Keywords: Data mining, exploratory data analysis, multivariate analysis, neural networks, self-organizing map, SOM
Thesis for the degree of Doctor of Technology to be presented with
due permission for public examination and criticism in Auditorium F1
of the Helsinki University of Technology on the 21st of March, at 12
Finding structures in vast multidimensional data sets, be they measurement data, statistics, or textual documents, is difficult and time-consuming. Interesting, novel relations between the data items may be hidden in the data. The self-organizing map (SOM) algorithm of Kohonen can be used to aid the exploration: the structures in the data sets can be illustrated on special map displays.
In this work, the methodology of using SOMs for exploratory data analysis or data mining is reviewed and developed further. The properties of the maps are compared with the properties of related methods intended for visualizing high-dimensional multivariate data sets. In a set of case studies the SOM algorithm is applied to analyzing electroencephalograms, to illustrating structures of the standard of living in the world, and to organizing full-text document collections.
Measures are proposed for evaluating the quality of different types of maps in representing a given data set, and for measuring the robustness of the illustrations the maps produce. The same measures may also be used for comparing the knowledge that different maps represent.
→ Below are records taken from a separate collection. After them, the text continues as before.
Relaxed crystal structures

In2SiTe4 (I-4), relaxed in r2SCAN+rVV10:
{"group": "I-4", "cell": {"a": 6.366, "c": 12.34}, "sites": [["In", "2a", 0, 0, 0], ["In", "2c", 0, 0.5, 0.25], ["Si", "2b", 0, 0, 0.5], ["Te", "8g", 0.2237, 0.7296, 0.8613]]}

Ga2GeTe4 (I-4), relaxed in r2SCAN+rVV10:
{"group": "I-4", "cell": {"a": 6.432, "c": 11.154}, "sites": [["Ga", "2a", 0, 0, 0], ["Ga", "2c", 0, 0.5, 0.25], ["Ge", "2b", 0, 0, 0.5], ["Te", "8g", 0.2248, 0.7622, 0.8593]]}

Ga2SnTe4 (I-4), relaxed in r2SCAN+rVV10:
{"group": "I-4", "cell": {"a": 7.105, "c": 8.995}, "sites": [["Ga", "2a", 0, 0, 0], ["Ga", "2c", 0, 0.5, 0.25], ["Sn", "2b", 0, 0, 0.5], ["Te", "8g", 0.2215, 0.7844, 0.8427]]}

Feature extraction must in general be tailored to the application, as is done in the case studies. There exists, however, an algorithm called the adaptive-subspace self-organizing map, recently developed by Kohonen, which may be of help. It extracts invariant features automatically from a data set. The algorithm is here characterized in terms of an objective function, and demonstrated to be able to identify input patterns subject to different transformations. Moreover, it could also aid in feature exploration: the kernels that the algorithm creates to achieve invariance can be illustrated on map displays similar to those that are used for illustrating the data sets.